Florida school district must restore books with LGBTQ+ content under settlement

FERNANDINA BEACH, Florida — A Northeast Florida school district must return three dozen books to its libraries as part of a settlement reached Thursday with students and parents who sued over what they called an unlawful decision to restrict access to dozens of titles with LGBTQ+ content.

Under the agreement, the Nassau County School Board must restore access to three dozen titles, including “And Tango Makes Three,” a children’s picture book based on a true story about two male penguins who raised a chick together at New York’s Central Park Zoo. Authors Peter Parnell and Justin Richardson were plaintiffs in the lawsuit against the district, which is located about 35 miles (60 kilometers) northeast of Jacksonville along the Georgia border.

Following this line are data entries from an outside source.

Simulation summary

orthorhombic BaPd₂Si (Pmmn) by r²SCAN -> calculated bandgap 0.0 eV
monoclinic Sn₅TeSe₅ (C2/m) by r2SCAN+rVV10 -> real part of the dielectric function at 633 nm 19, imaginary part of the dielectric function at 633 nm 24
orthorhombic Ho₃Ag₃Ga₈ (Immm) by r²SCAN -> mean atomic volume 19 Å³ per atom
AsPO5 (C2/c) by r²SCAN -> calculated smallest valence-to-conduction band separation at the same k-point 3.56 eV
tetragonal RhIr₂Cu (P4mm) by r²SCAN -> EFG V_zz (Rh) 2.55 ×10²¹ V/m², (V_xx − V_yy)/V_zz at the Rh site 0.00, EFG V_zz (Cu) 0.42 ×10²¹ V/m², (V_xx − V_yy)/V_zz at the Cu site 0.00, abs(C_Q) for Cu 2.25 MHz, highest nuclear quadrupole resonance frequency of copper 1.12 MHz
tetragonal La₅InGa₂ (I4/mcm) by r²SCAN -> bulk modulus −V(∂P/∂V) 38.0 GPa
hexagonal LaGa₃ (P6₃/mmc) by r²SCAN -> La 5d partial density of states at the Fermi level per eV per La atom 0.42, La 4f partial density of states at the Fermi level per eV per La atom 0.077, Ga 4s partial density of states at the Fermi level per eV per Ga atom 0.025, Ga 4p partial density of states at the Fermi level per eV per Ga atom 0.20
orthorhombic Ca₂Pt₅Ga₄ (Fmmm) by r²SCAN -> bulk elastic modulus 120 GPa
rhombohedral BaCu₂Zn (R3m) by r²SCAN -> Bader volume averaged over Ba sites 30.7 Å³, Bader volume averaged over Cu sites 19.6 Å³, Bader volume averaged over Zn sites 19.6 Å³
triclinic C₁₃H₁₆ClN₅O₃PtS (P1̄) by r2SCAN+rVV10 -> d_NN(Pt–N) 2.02 Å, d_NN(Pt–Cl) 2.31 Å
monoclinic KCrP₂SeS₆ (C2) by r2SCAN+rVV10 -> electron effective mass along b 1.7 mₑ, electron effective mass along a direction 20° from [101] 24 mₑ, electron effective mass along a direction 2° from [101̄] 36 mₑ
orthorhombic Ba₃FeO₅ (Fmmm) by r2SCAN+U -> crystallographic density D_x 5.84 g/cm³
Ba3Pd2Sn3 (Cmcm) by r²SCAN -> EFG V_zz (Pd) 9.04 ×10²¹ V/m², (V_xx − V_yy)/V_zz at the Pd site 0.83, abs(C_Q) for Pd 144 MHz, highest nuclear quadrupole resonance frequency of palladium 39.2 MHz
rhombohedral Cs₆O₂BrCl (R3) by r2SCAN+rVV10 -> electron DOS effective mass 0.39 mₑ, conduction-band effective DOS at 300 K 6e+18 per cm³, energy separation to the next conduction band 0.77 eV, m_h* 2.3 mₑ, density of states effective mass of holes 5.1 mₑ, hole effective density of states (Nv) at 300 K 2.9e+20 per cm³
tetragonal KLiMgS₂ (I4̄m2) by r²SCAN -> energy above the convex hull 0.0 meV/atom, cohesion energy 3.57 eV atom⁻¹, crystallographic density D_x 2.01 g/cm³
tetragonal Ti₄Mn₃Ru (P4/mmm) by r²SCAN -> imaginary part of the interband dielectric function at 0.5 eV 61, imaginary part of the interband dielectric function at 0.75 eV 43, imaginary part of the interband dielectric function at 1 eV 32, imaginary part of the interband dielectric function at 1.25 eV 29, imaginary part of the interband dielectric function at 1.5 eV 24, imaginary part of the interband dielectric function at 2 eV 21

The lawsuit was one of several challenges to book bans since state lawmakers passed a law last year and Republican Gov. Ron DeSantis signed it into law making it easier to challenge educational materials that opponents consider pornographic and obscene. Last month, six major publishers and several well-known authors filed a federal lawsuit in Orlando, arguing that some of the law’s provisions violate the First Amendment rights of publishers, authors and students.

“Fighting unconstitutional laws in Florida and across the country is an urgent priority,” said Penguin Random House, Hachette Book Group, HarperCollins Publishers, Macmillan Publishers, Simon & Schuster and Sourcebooks in a statement.

Among the books removed in Nassau County were titles by Toni Morrison, Khaled Hosseini, Jonathan Safran Foer, Jodi Picoult and Alice Sebold.

In the agreement, the school district agreed that “And Tango Makes Three” is not obscene, is appropriate for students of all ages and has educational value.

“Students will once again have access to books by well-known and critically acclaimed authors who represent a wide range of viewpoints and ideas,” Lauren Zimmerman, one of the plaintiffs’ attorneys, said in a statement.

Brett Steger, an attorney for the school district, did not immediately respond to an email seeking comment.